The report added,” In recent years, the fastest investment growth (up 12%) within this group has come from India with rising power sector spending, while spending in sub-Saharan Africa has declined, mostly due to less investment in fuel supply.”
“There has been a very big step change in terms of the shift in investments in India in just the past three years,” Michael Waldron, an author of the report, said. “But, there are a number of risks around whether this shift can be continued and be sustained over time.”
The report found that renewable power investments in India exceeded those of fossil fuel-based power for the third year in a row, and that spending on solar energy surpassed spending on coal-fired power generation for the first time in 2018. Not all new energy investments are going into renewables, however, and coal power generation is still growing.
The International Energy Agency projects that coal-fired power will decline from 74 percent of total electricity generation today to 57 percent in 2040 under current policies as new energy investments increasingly go into renewable energy rather than fossil fuels. More aggressive climate policies could reduce coal power to as little as 7 percent of generation by 2040, IEA says.
It now has more than 77 gigawatts of installed renewable energy capacity, more than double what it had just four years ago. Additional projects totaling roughly 60 gigawatts of renewable energy capacity are in the works.
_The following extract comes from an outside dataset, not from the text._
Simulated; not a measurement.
{"formula": "BaAu2Bi2", "space_group": "P4/nmm", "property": "orbital make-up of the electronic states", "method": {"name": "r²SCAN+rVV10, with Löwdin's projections of the states", "program": "our DFT code", "known_error": "In our tests on 61 crystals, our DFT code and VASP agreed within 0.05 eV on a centre and 1 point on a share nine times in ten, but another choice of orbitals often changes a share by 10 to 60% of itself, and typically moves a centre by 0.1 eV, or by 0.3 for an early metal's d and 0.7 for a metal's p."}, "notes": ["Our DFT code projects the states on free atoms' orbitals, made orthogonal by Löwdin's method, and our own script averages over energy, so counts and shares are approximate.", "A shell's centre is the mean energy of the middle 80% of its filled states, over all its element's atoms, and its marks are the means around their 10% and 90% points. Its count includes its share of the bonds, so a formally empty shell has one too.", "Energies are from the Fermi level, and states are counted down to −12 eV, or −17 for Ba 5p, Bi 6s and Bi 6p. A shell may have gaps between its marks, so its centre is a mean and needn't be a level. Weight in a distant band can pull a mark far out, and the centre too.", "Densities of states are of both spins, and are converged to about 5%, except beside narrow peaks and in dips. Those at the Fermi level are averaged over about 0.1 eV, so beside a steep edge they take in its tail.", "The rest of the states lies in shells that aren't named, such as most elements' outer s, or in no orbital, as between the atoms. Most metals' empty p shells aren't projected on, so their neighbours' counts and shares take in part of that weight.", "The empty d shell of Ba is projected on for the shares, and not for the counts.", "The d shell of Ba is wide enough to take in part of the neighbours' states, so its weight at the Fermi level can be too high.", "These states are calculated without spin–orbit coupling, which would split Au 5d, Ba 5p and Bi 6p."], "values": {"filled_shells": {"Ba 5p": {"electrons_per_atom": 6.0, "centre_eV": -14.13, "lower_mark_eV": -14.2, "upper_mark_eV": -13.8}, "Au 5d": {"electrons_per_atom": 9.7, "centre_eV": -4.71, "lower_mark_eV": -5.6, "upper_mark_eV": -3.4}, "Bi 6s": {"electrons_per_atom": 1.9, "centre_eV": -11.17, "lower_mark_eV": -12.3, "upper_mark_eV": -5.1}, "Bi 6p": {"electrons_per_atom": 3.8, "centre_eV": -3.1, "lower_mark_eV": -6.0, "upper_mark_eV": -0.6}}, "states_at_the_fermi_level_per_eV_per_atom": 0.39, "mean_states_per_eV_per_atom_in_ranges_from_the_fermi_level": {"−1.5 to 0 eV": 0.45, "−0.3 to 0 eV": 0.39, "0 to 0.3 eV": 0.35, "0 to 1.5 eV": 0.35}, "shares_at_the_fermi_level_percent": {"Bi 6p": 59, "Ba 5d": 16, "Au 5d": 13, "Bi 6s": 2, "the rest": 10}, "states_at_the_fermi_level_per_eV_per_atom_of_its_element": {"Ba 5d": 0.3, "Au 5d": 0.13, "Bi 6s": 0.02, "Bi 6p": 0.57}}, "structure": {"origin_choice": 2, "cell": {"a": 5.019, "c": 11.336}, "sites": [["Ba", "2c", 0.25, 0.25, 0.2343], ["Au", "2a", 0.75, 0.25, 0], ["Au", "2c", 0.25, 0.25, 0.6313], ["Bi", "2b", 0.75, 0.25, 0.5], ["Bi", "2c", 0.25, 0.25, 0.8753]], "relaxed_in": "r²SCAN+rVV10", "starting_structure": "a calculated one from the Open Quantum Materials Database"}, "ground_state": {"method": "r²SCAN+rVV10", "program": "our DFT code", "energy_above_hull_meV_per_atom": 12, "magnetic_order": "none"}, "notes_on_the_results": {"notes": ["Within 1.5 eV of the Fermi level the density of states, per eV and atom and averaged over about 0.1 eV, is highest (0.72) at +1.45 eV. Within 1.5 eV of the Fermi level it is lowest (0.20) at +0.45 eV.", "The remaining notes are on the crystal's structure and ground state.", "The crystal lies 12 meV per atom above another structure of this formula, one built by analogy in space group P2_1/m."]}, "run_times": {"this_property": ["Our DFT code, r²SCAN+rVV10 single point with density of states, 2 runs (10 atoms, 147 k-points, 1,014-point k-mesh for the density of states): 15 to 20 s each on 16 vCPUs (AMD EPYC).", "Of these, the runs added for the analysis of the shells (methods run: r²SCAN+rVV10) used 5.3 vCPU-minutes.", "Of these, the runs added for the analysis of the Fermi level (methods run: r²SCAN+rVV10) used 4.0 vCPU-minutes.", "A calculation may also rest on runs that weren't added for it."]}}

In contrast, India’s new coal power generation has dropped from roughly 20 gigawatts of additional capacity per year to less than 10 gigawatts added in each of the last three years.
On Energy Efficiency too, the report said,” India is an emerging source of industrial energy efficiency investment in the Asia and Pacific region, which grew by nearly 5%.” It added that modernization of industrial facilities coupled with strong mandatory government policy, through the Perform, Achieve, Trade (PAT) Scheme, have been the contributing factors for increased investment.
While the report does not touch it, climate emergency might dictate that India stop expanding further coal investments by as early as 2022, with a focus from their on for more efficient thermal plants and possibly even nuclear power as a baseload option.